Usairways85 From United States of America, joined Nov 2001, 3451 posts, RR: 7 Posted (11 years 10 months 4 weeks 1 day 22 hours ago) and read 3506 times:
Ok, now i am pretty sure i remember when US filed for ch. 11 several months ago that part of there business plan was to obviously cut the number of flts, but also to focus more on their hubs, PHL, PIT, CLT, and decrease the number of point-point service. I also know how important BOS, LGA, and DCA are for them and some of their routes are very profitable.
However what i am not understanding is the carribean flts from LGA, DCA, and now from BOS. Now, the flts from LGA and DCA are the only available flts to the Carribean from those airports but are they really that profitable??? Also why is US trying to start Carribean service at BOS? AA already has a decent hold on that market with A300 and comparable aircraft flying between SJU-BOS, while US will have 2x weekly A320's. Is it really worth US to fly these routes, or should they just use the aircraft to increase their Carribean operation at CLT and PHL???

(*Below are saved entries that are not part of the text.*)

Relaxed structures: amorphous Hf32Si30Nb20Zr18 oxide

A learned potential made each cell by melting and quenching, and DFT then relaxed it at 0 K.

A cell of the glass, with its volume free (Hf10Nb6O67Si10Zr6), relaxed in r2SCAN+rVV10:
99
Lattice="10.9054 0 0 0 10.9054 0 0 0 10.9054" pbc="T T T"
O 4.671 2.964 0.046
O 3.057 5.307 0.03
Si 4.151 6.454 0.037
Zr 2.696 3.279 0.123
O 8.087 6.411 0.116
O 10.802 8.668 0.102
O 5.695 5.985 0.283
O 2.126 9.742 0.39
O 6.852 1.533 0.603
O 8.311 10.112 0.607
O 0.574 3.282 0.692
O 2.717 1.358 0.876
O 10.688 6.129 0.853
O 3.924 7.803 0.915
Si 7.995 2.59 1.091
O 7.061 3.842 1.616
Nb 7.116 5.664 1.705
O 4.441 10.331 1.671
Hf 0.875 9.275 2.017
Si 3.253 0.527 2.122
O 9.022 2.136 2.212
O 2.712 3.765 2.327
Si 10.235 6.436 2.365
Hf 8.572 9.53 2.408
O 6.787 8.513 2.478
Hf 0.761 3.728 2.601
O 9.957 8.033 2.58
O 10.373 10.561 2.628
O 8.777 5.77 2.653
O 2.226 10.516 3.05
O 6.012 5.912 3.16
O 1.532 7.966 3.248
O 3.669 1.519 3.349
O 0.489 5.704 3.264
Nb 5.194 9.146 3.268
O 0.926 1.9 3.397
O 8.025 0.031 3.684
O 3.983 7.928 3.832
Hf 9.824 1.323 3.873
O 6.032 2.49 3.923
Hf 4.175 3.457 3.907
O 3.658 5.404 4.138
O 10.239 3.536 4.189
O 5.349 10.677 4.285
Zr 2.195 6.704 4.573
Zr 2.072 1.03 4.826
Nb 6.824 1.131 4.884
Hf 5.476 6.318 5.069
O 6.075 8.344 5.097
O 0.114 0.424 5.338
O 8.491 1.832 5.338
O 2.918 2.888 5.322
Si 10.693 4.165 5.606
O 1.201 5.024 5.626
O 5.269 4.315 5.769
O 7.326 6.117 5.865
O 3.912 6.953 6.242
O 1.446 7.837 6.322
O 9.53 4.929 6.362
O 7.092 10.415 6.387
O 0.323 2.926 6.538
O 9.648 7.536 6.472
Si 6.142 9.066 6.547
O 6.003 1.846 6.556
Si 8.649 6.221 6.754
O 2.064 1.071 6.918
Si 0.066 8.154 7.142
Zr 2.153 3.664 7.242
O 4.877 9.819 7.312
Zr 0.149 0.9 7.389
Nb 5.618 3.644 7.528
O 6.578 7.962 7.627
O 10.9 9.705 7.618
Hf 2.927 7.273 7.871
Hf 6.062 0.427 8.014
O 3.962 3.169 8.04
O 2.38 5.457 8.035
O 6.01 5.164 8.443
O 8.466 6.178 8.377
O 9.847 2.145 8.479
O 0.485 7.583 8.669
O 6.309 2.321 9.002
O 2.736 9.118 8.985
O 7.631 10.795 9.045
O 1.551 3.034 9.22
O 10.497 4.995 9.291
Zr 6.739 6.923 9.337
O 4.355 7.194 9.431
O 0.588 0.379 9.492
O 8.563 8.373 9.52
Nb 0.953 9.535 9.679
Nb 10.494 3.266 9.798
O 4.952 0.409 9.919
Hf 9.875 6.805 10.053
Si 7.708 9.609 10.114
O 6.204 8.898 10.315
Si 5.659 1.833 10.446
Hf 4.132 9.385 10.577
O 8.847 3.183 10.768

A cell of the glass, with its volume free (Hf10Nb6O65Si9Zr6), relaxed in r2SCAN+rVV10:
96
Lattice="10.8329 0 0 0 10.8329 0 0 0 10.8329" pbc="T T T"
O 9.707 4.189 0.238
O 5.385 4.207 0.506
O 3.414 2.044 0.617
O 8.185 6.765 0.613
O 0.758 10.418 0.83
O 10.556 2.149 1.143
O 1.263 4.304 1.317
Hf 3.308 7.826 1.447
Si 10.607 3.769 1.547
O 3.435 5.76 1.478
O 9.827 8.592 1.51
O 7.697 2.297 1.609
O 7.157 8.684 1.737
Si 0.316 0.757 1.82
Si 8.521 7.753 1.872
O 1.363 7.934 1.974
O 3.801 9.788 1.951
Nb 4.921 4.709 2.187
Hf 3.587 1.042 2.336
O 6.588 5.441 2.484
O 5.605 0.498 2.577
O 9.841 0.356 2.685
O 1.544 1.231 2.818
O 4.755 2.883 2.829
O 9.725 4.199 2.839
Hf 5.61 9.38 2.877
O 4.683 7.566 3.003
Hf 6.745 2.01 3.246
O 8.892 6.989 3.21
Nb 0.123 8.422 3.53
Hf 8.192 5.176 3.781
Si 9.261 0.091 4.18
O 1.189 9.724 4.16
O 7.719 0.588 4.269
O 3.529 0.662 4.312
O 9.361 9.308 4.294
O 6.92 3.664 4.398
O 4.523 5.134 4.422
O 0.489 7.152 4.745
O 5.436 9.235 4.865
Zr 1.589 0.747 5.137
O 6.735 6.408 5.058
Hf 4.705 7.146 5.061
O 10.219 0.894 5.221
O 5.326 2.051 5.529
O 2.831 7.515 5.482
O 8.893 4.925 5.638
O 2.042 2.596 5.735
Nb 5.298 3.89 5.725
Zr 4.815 0.097 5.878
O 1.16 5.454 6.258
Si 1.41 7.132 6.29
O 2.944 10.493 6.456
O 3.766 4.205 6.817
Si 9.289 3.956 6.87
O 8.475 2.535 6.992
O 10.744 3.25 7.038
Nb 1.845 3.958 7.05
Zr 7.325 6.382 6.956
O 8.511 7.888 7.022
O 0.285 8.219 6.955
O 5.22 7.163 7.105
O 0.87 0.68 7.183
O 6.338 4.454 7.232
Nb 9.862 1.214 7.513
O 5.75 0.196 7.605
O 9.392 10.214 7.669
O 2.222 6.984 7.804
Si 9.754 8.606 7.78
O 9.081 5.16 7.98
Nb 2.187 10.455 8.311
Hf 3.854 7.391 8.682
O 3.642 9.387 8.704
O 1.737 4.122 8.953
Si 6.267 0.151 9.137
O 2.689 1.188 9.15
O 4.755 2.743 9.116
O 10.007 1.693 9.249
O 6.904 6.434 9.153
O 0.864 9.567 9.207
Hf 5.7 4.428 9.345
O 9.626 8.024 9.348
O 6.892 9.514 9.406
O 7.4 1.215 9.527
O 4.012 5.563 9.535
O 7.634 4.026 9.862
Zr 9.125 5.726 9.909
Si 3.998 1.65 10.015
O 5.028 0.396 10.187
O 0.192 6.301 10.504
O 2.357 7.538 10.473
Hf 6.737 7.946 10.464
Zr 8.537 2.401 10.623
Zr 2.014 5.32 10.562
O 4.869 7.871 10.83
Hf 0.439 8.451 10.819

A cell of the glass, with its volume free (Hf11Nb6O67Si10Zr5), relaxed in r2SCAN+rVV10:
99
Lattice="10.9936 0 0 0 10.9936 0 0 0 10.9936" pbc="T T T"
O 6.286 6.043 0.058
O 4.195 10.294 0.244
O 10.378 7.492 0.534
Si 4.778 5.736 0.641
O 4.242 1.976 0.894
O 8.781 5.312 0.905
O 7.945 7.948 0.88
Si 9.368 8.729 0.873
Hf 2.859 8.811 0.861
O 0.254 3.956 0.976
Si 7.558 6.376 1.096
O 9.764 1.215 1.249
Hf 9.309 3.346 1.195
O 7.192 2.786 1.251
Hf 0.41 5.953 1.397
O 4.216 7.021 1.463
Zr 2.38 3.141 1.579
O 4.871 4.43 1.587
O 1.655 7.538 1.915
O 1.244 1.762 2.125
O 9.834 9.628 2.114
Nb 5.69 2.792 2.219
O 2.131 5.059 2.298
O 1.843 10.244 2.416
Hf 0.012 0.258 2.566
O 6.998 6.28 2.61
O 9.059 3.157 3.192
O 10.566 6.142 3.227
Hf 3.046 6.668 3.18
O 5.772 1.1 3.282
O 3.536 2.882 3.251
O 3.552 8.636 3.332
Si 2.519 9.768 3.83
O 6.129 3.694 3.865
O 4.401 5.622 4.187
O 10.712 0.88 4.407
Zr 6.498 5.797 4.431
O 3.443 10.877 4.599
Si 0.163 5.789 4.672
O 1.687 6.476 4.805
O 1.313 9.301 4.814
O 6.356 9.857 4.759
Nb 5.242 0.329 4.867
Hf 4.136 3.742 4.896
O 10.937 4.254 5.039
Zr 9.106 3.433 5.094
O 8.266 5.298 5.36
O 6.044 7.336 5.582
O 4.859 2.037 5.812
Si 10.648 0.742 6.011
O 10.61 6.666 6
O 2.677 3.988 6.174
O 5.617 4.693 6.286
Zr 1.283 7.979 6.296
O 8.599 8.21 6.326
O 9.451 10.666 6.304
O 7.562 2.545 6.495
O 3.306 8.281 6.464
Hf 6.637 8.901 6.49
O 10.079 2.144 6.629
O 1.01 0.296 6.765
O 5.878 0.015 6.939
Nb 8.99 6.248 7.226
Si 9.325 9.382 7.25
Zr 5.874 2.062 7.6
O 9.439 4.499 7.58
O 10.828 8.974 7.728
Si 2.719 3.717 7.757
O 7.147 6.374 7.88
Nb 5.698 5.176 8.038
O 1.874 2.367 8.072
Hf 8.787 2.733 8.208
O 4.307 3.465 8.181
O 8.029 9.569 8.224
O 4.157 6.295 8.326
O 1.797 7.446 8.311
Nb 3.636 8.532 8.285
O 5.523 8.836 8.333
O 2.839 10.203 8.414
Nb 1.471 0.658 8.644
O 2.058 4.879 8.623
O 6.817 3.696 8.662
O 9.711 6.931 8.726
O 7.663 1.075 8.778
O 10.693 0.7 9.155
Hf 6.471 10.475 9.296
O 5.049 0.986 9.448
Si 2.697 6.14 9.504
Hf 0.24 8.053 9.72
O 3.431 7.745 10.086
O 9.163 2.676 10.197
O 2.467 1.148 10.287
Hf 9.078 0.569 10.497
O 1.306 6.393 10.463
O 9.707 9.552 10.465
O 3.676 5.225 10.555
O 1.42 9.375 10.632
Si 4.002 0.834 10.738
O 7.366 10.646 10.97

A cell of the glass, with its volume free (Hf10Nb8O70Si9Zr6), relaxed in r2SCAN+rVV10:
103
Lattice="11.1141 0 0 0 11.1141 0 0 0 11.1141" pbc="T T T"
O 9.019 4.421 0.02
Hf 2.402 4.538 0.016
O 6.8 10.601 0.445
Hf 1.227 10.892 0.589
O 6.319 4.905 0.749
O 1.707 6.61 0.724
O 0.515 4.447 0.844
Si 7.89 0.562 0.919
Si 0.118 6.035 0.931
O 7.27 2.058 1.111
Hf 3.442 7.578 1.249
O 7.053 7.899 1.224
Zr 7.821 3.865 1.524
O 10.837 10.208 1.709
O 1.383 1.406 1.776
O 2.953 3.717 1.796
O 2.467 9.396 1.893
O 8.484 0.159 2.387
O 10.624 6.342 2.371
O 4.916 6.941 2.39
Si 6.434 7.392 2.611
Nb 1.757 2.8 2.924
Si 9.741 10.398 2.855
O 8.91 4.282 3.137
O 2.607 7.356 3.382
O 7.327 6.39 3.549
Si 2.426 8.966 3.457
O 9.226 9.009 3.516
O 11.066 2.876 3.823
O 6.536 3.508 3.771
O 1.552 4.805 3.832
O 6.443 8.603 3.765
Hf 10.637 5.017 3.871
O 5.856 0.378 3.951
O 10.43 0.104 4.195
O 1.086 9.281 4.239
O 3.735 9.639 4.157
O 2.58 1.912 4.295
O 8.353 1.817 4.706
Nb 5.449 9.911 4.841
Nb 6.318 1.989 4.886
Hf 7.785 4.815 4.911
O 9.485 6.293 4.925
Zr 8.35 7.969 4.905
Hf 2.807 5.953 4.965
Si 0.256 10.275 5.172
O 4.393 4.924 5.335
Nb 10.007 2.121 5.431
O 9.554 3.945 5.681
O 4.644 2.225 5.769
O 1.177 0.098 6.047
O 10.341 9.317 5.98
O 7.172 9.443 5.972
O 3.467 7.49 6.075
Zr 2.573 1.548 6.331
O 6.863 3.476 6.335
O 7.109 6.213 6.3
O 6.844 0.876 6.541
O 4.879 10.376 6.548
O 1.625 5.356 6.555
O 0.885 2.695 6.677
Zr 4.888 4.063 7.049
O 9.706 1.386 7.109
O 8.882 7.801 7.121
Si 4.105 7.328 7.546
Si 10.168 8.749 7.509
O 5.606 7.979 7.555
O 3.118 3.191 7.65
Nb 6.574 10.272 7.694
Nb 1.275 4.173 7.969
O 0.252 7.795 7.952
O 2.956 0.463 8.129
Zr 7.153 2.249 8.088
O 4.358 5.788 8.054
Nb 7.355 6.977 8.068
O 5.263 2.018 8.526
O 9.979 9.95 8.524
O 3.086 8.072 8.597
O 10.693 4.412 8.741
O 7.663 0.354 8.752
O 6.287 4.273 8.759
O 8.484 5.632 8.809
O 7.519 8.842 8.891
Hf 9.838 0.7 9.18
O 8.8 2.829 9.151
O 5.349 10.16 9.169
O 1.894 5.577 9.294
Zr 3.349 9.967 9.44
Hf 3.463 1.96 9.5
Si 9.258 4.37 9.528
Hf 1.147 7.408 9.63
O 1.786 3.089 9.74
O 6.325 6.861 9.825
O 0.462 0.573 10.075
Nb 5.457 5.162 10.264
O 4.212 3.628 10.434
O 1.688 9.189 10.46
O 10.663 6.76 10.702
Hf 6.393 8.89 10.708
O 3.154 0.405 10.78
O 9.097 0.645 10.992
O 3.918 6.068 11.013
O 4.418 8.782 11.097

A cell of the glass, with its volume free (Hf10Nb6O67Si10Zr6), relaxed in r2SCAN+rVV10:
99
Lattice="11.0684 0 0 0 11.0684 0 0 0 11.0684" pbc="T T T"
O 6.989 2.317 0.268
Si 1.774 4.345 0.432
O 0.095 10.709 0.357
Zr 5.285 4.147 0.504
O 9.721 1.853 0.739
O 1.304 5.829 0.807
Nb 6.487 7.055 0.768
O 0.63 3.265 0.946
O 0.327 8.178 1.041
O 4.398 0.112 1.104
Nb 7.978 1.022 1.081
O 3.21 3.983 1.086
O 5.177 8.298 1.119
O 8.002 8.053 1.238
Nb 3.624 1.816 1.389
Si 0.344 9.691 1.545
O 6.403 5.471 1.691
O 5.11 2.71 2.016
O 7.26 10.529 1.964
O 9.041 4.585 2.067
O 1.804 10.008 2.216
Zr 5.322 9.911 2.288
Hf 10.186 2.988 2.396
O 10.274 9.9 2.735
O 2.626 1.615 2.914
O 8.412 1.763 2.911
Hf 8.51 8.787 3.012
Si 9.225 5.444 3.434
O 9.397 7.052 3.358
O 0.033 1.554 3.575
O 6.51 8.395 3.572
Si 2.314 9.504 3.642
O 3.901 9.232 3.725
O 5.468 0.187 3.874
O 10.638 4.604 3.89
O 1.425 8.237 4.093
O 8.308 10.338 4.4
O 8.202 5.078 4.612
Zr 10.135 0.109 4.723
Hf 7.139 1.067 4.662
Zr 1.815 1.7 4.794
O 2.217 10.627 4.836
O 1.663 3.637 4.866
O 5.052 6.644 4.995
Si 6.188 7.846 5.073
O 6.201 2.718 5.226
O 2.019 6.198 5.532
Hf 4.332 10.608 5.471
O 3.777 1.566 5.637
Nb 0.45 4.746 5.745
O 8.861 1.337 5.769
O 7.594 7.508 5.759
Nb 0.695 8.022 5.825
O 10.646 9.456 5.758
O 10.587 6.507 5.895
O 4.101 4.078 5.96
O 5.425 8.92 6.034
O 0.311 1.173 6.138
Nb 3.763 5.847 6.095
Si 4.905 2.66 6.162
O 6.158 0.255 6.306
Hf 8.362 5.8 6.468
O 9.98 3.984 6.603
O 1.912 8.414 7.15
O 6.644 5.394 7.29
Zr 9.861 2.01 7.45
O 1.448 4.455 7.388
O 3.942 10.415 7.531
O 5.143 2.471 7.733
O 3.961 6.362 7.856
Hf 6.086 10.01 7.886
O 9.145 6.719 8.073
O 8.039 10.157 8.14
O 2.466 2.124 8.216
O 8.192 2.284 8.404
Si 1.586 3.412 8.607
O 5.265 8.321 8.835
Hf 3.129 8.577 8.799
Hf 5.824 6.203 8.895
O 10.265 0.379 8.974
O 0.109 2.774 8.984
O 5.713 0.343 9.271
Zr 3.628 0.847 9.281
Hf 6.432 2.323 9.251
Si 9.092 10.34 9.346
Si 9.147 7.26 9.566
O 6.236 4.294 9.715
O 9.556 8.833 9.712
O 2.847 10.166 9.829
O 2.026 4.262 9.899
O 1.796 7.549 9.906
O 7.524 6.939 10.018
O 10.33 6.525 10.403
O 4.553 2.38 10.473
Hf 0.257 1.413 10.624
O 8.329 10.996 10.637
O 4.982 6.126 10.739
O 2.228 1.468 10.916
Si 0.7 7.062 10.997

A cell of the glass, with its volume free (Hf11Nb6O69Si10Zr6), relaxed in r2SCAN+rVV10:
102
Lattice="11.1369 0 0 0 11.1369 0 0 0 11.1369" pbc="T T T"
O 10.771 0.788 0.139
Nb 0.001 6.17 0.145
O 1.227 7.581 0.108
O 9.436 4.855 0.298
Zr 5.131 7.581 0.258
Nb 10.705 3.063 0.637
O 0.809 4.62 0.786
O 8.108 1.237 1.01
Nb 9.348 11.053 1.04
O 5.229 0.625 1.114
O 7.144 7.313 1.053
Zr 6.176 2.396 1.426
O 4.359 9.194 1.365
O 10.596 9.332 1.503
O 1.13 2.115 1.612
O 4.967 6.096 1.553
Hf 1.392 9.262 1.615
O 2.687 0.065 1.693
Hf 8.932 7.913 1.821
Si 4.276 10.732 1.856
O 10.62 6.586 1.965
O 7.205 4.248 2.119
O 9.849 3.076 2.272
O 4.68 3.075 2.53
Nb 6.603 5.887 2.519
O 8.265 9.74 2.492
O 10.16 0.63 2.733
O 1.95 7.966 3.03
O 7.016 1.69 3.258
O 2.506 5.256 3.306
O 8.061 6.898 3.323
Hf 0.973 1.179 3.369
O 1.207 10.341 3.485
O 4.485 10.834 3.523
Nb 8.782 2 3.579
Hf 0.804 6.21 3.562
Hf 3.793 4.025 3.983
O 5.4 5.638 4.13
O 10.705 7.97 4.245
O 2.243 2.577 4.274
O 0.029 4.688 4.466
O 6.005 8.819 4.534
Zr 7.78 9.904 4.454
O 8.784 0.473 4.927
Zr 1.731 8.968 4.875
O 10.992 1.747 4.966
O 8.726 3.092 5.022
O 3.721 8.472 5.237
Nb 4.622 10.213 5.258
O 1.547 6.951 5.463
Hf 5.361 7.072 5.55
Hf 0.871 3.362 5.627
Si 10.084 8.114 5.728
O 8.648 8.774 5.774
O 2.763 10.629 5.781
O 6.474 10.883 5.786
O 3.83 4.135 6.04
O 0.032 9.291 6.348
O 7.006 6.59 6.447
Hf 9.3 1.787 6.55
O 4.672 0.903 6.683
O 10.374 6.851 6.693
Si 0.839 6.532 6.883
O 1.105 4.968 6.966
Si 6.267 0.736 7.109
O 7.399 1.83 7.216
O 5.62 8.72 7.249
O 1.91 2.316 7.263
O 10.64 3.059 7.304
O 4.532 6.305 7.296
Si 4.146 4.718 7.541
O 9.906 0.157 7.561
Zr 2.895 0.671 7.774
Si 10.957 10.142 7.788
O 1.469 7.385 8.08
O 5.499 4.029 8.211
O 1.32 10.552 8.187
Hf 6.623 7.12 8.282
O 6.187 10.999 8.479
Hf 1.147 3.676 8.605
O 2.97 4.466 8.64
Si 5.345 9.616 8.602
O 3.747 9.873 8.631
O 8.317 7.985 8.7
O 10.598 9.131 9.027
O 7.92 4.707 9.076
O 10.747 5.16 9.391
Zr 2.174 8.65 9.457
O 3.116 1.187 9.645
Si 6.317 4.41 9.568
O 5.96 8.67 9.744
Si 9.247 8.632 9.814
Si 9.3 4.409 9.853
O 5.935 5.982 9.888
O 9.613 2.84 10.105
O 3.571 7.571 10.189
O 1.037 2.682 10.303
O 6.209 3.357 10.752
O 8.685 9.802 10.788
O 9.608 7.444 10.887
O 1.676 10.073 10.857
Hf 1.798 0.959 11.093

Scootertrash From United States of America, joined Aug 2001, 569 posts, RR: 9
Reply 3, posted (11 years 10 months 4 weeks 1 day 19 hours ago) and read 3447 times:
There are two other important reasons for the increase in Caribbean flying:
1) Aircraft utilization: Using airplanes on the weekend only island flights increases utilization on days that typically saw little flying. Flying airplanes = revenue... non-flying airplanes = expensive billboards.
2) Frequent Flyer Award programs: Much of the Caribbean flying is geared to FF award travel, as well as the package vacation market. The intent is to attract more premium business travel by adding more enticing awards to the FF program.
Whlinder From United States of America, joined Jun 2000, 63 posts, RR: 0
Reply 4, posted (11 years 10 months 4 weeks 1 day 18 hours ago) and read 3433 times:
This is a decent strategy for US. When TWA was absorbed by AA it was the number 2 US-caribbean carrier (IIRC), raising fares and giving the airlines more pricing power in the Carib. No low-cost competitors (except B6 to SJU) and a way remove capacity from its domestic network without parking more aircraft are also positive aspects of this strategy. Plus UA's biggest weakness in terms of a mileage program is the lack of Caribbean service (I think they fly IAD/ORD-STT-SJU-IAD/ORD once a week) will give US plenty of UA FFers trying to burn their miles to the Carib.
Usairways85 From United States of America, joined Nov 2001, 3451 posts, RR: 7
Reply 5, posted (11 years 10 months 4 weeks 1 day 16 hours ago) and read 3408 times:
Yes UA does lack presence in the carribean and i guess UA paxs have more of an opportunity from these extra gateways to connect to a US flt flying to the carribean.
However the last thing US needs right now, is for UA ff's who earned their miles paying for a ticket on UA flts, to get a free ride on a US flt. US needs UA's pax to pay for their tickets on US but earn ff miles while doing it.
UAL1837 From , joined Dec 1969, posts, RR:
Reply 6, posted (11 years 10 months 4 weeks 1 day 16 hours ago) and read 3396 times:
United does lack in service to the Caribbean, but they are BIG in flights to Hawaii, which is a HUGE frequent flier destination. They are actually the #1 carrier to the islands. They fly the 747-400, 777, 767-300, and 757 there. They don't fly there from as many US cities as other carriers, but as far as traffic goes, they carry far more people to Hawaii than anyone else, including Hawaiian Air.
United's Hawaii routes include:
Denver to Honolulu & Kona,
Los Angeles to Honolulu, Kona, Maui, Lihue
San Francisco to Honolulu, Kona, Maui, Lihue
Tokyo/Narita to Honolulu
Considering starting service to Honolulu from Osaka/Kansai, as well as a possible restart of Chicago-Honolulu.
After 9/11, many more people started flying to Hawaii instead of overseas destinations (not wanting to travel international), and United has ramped up service to the islands, they actually have more Hawaii flights now than they did before 9/11.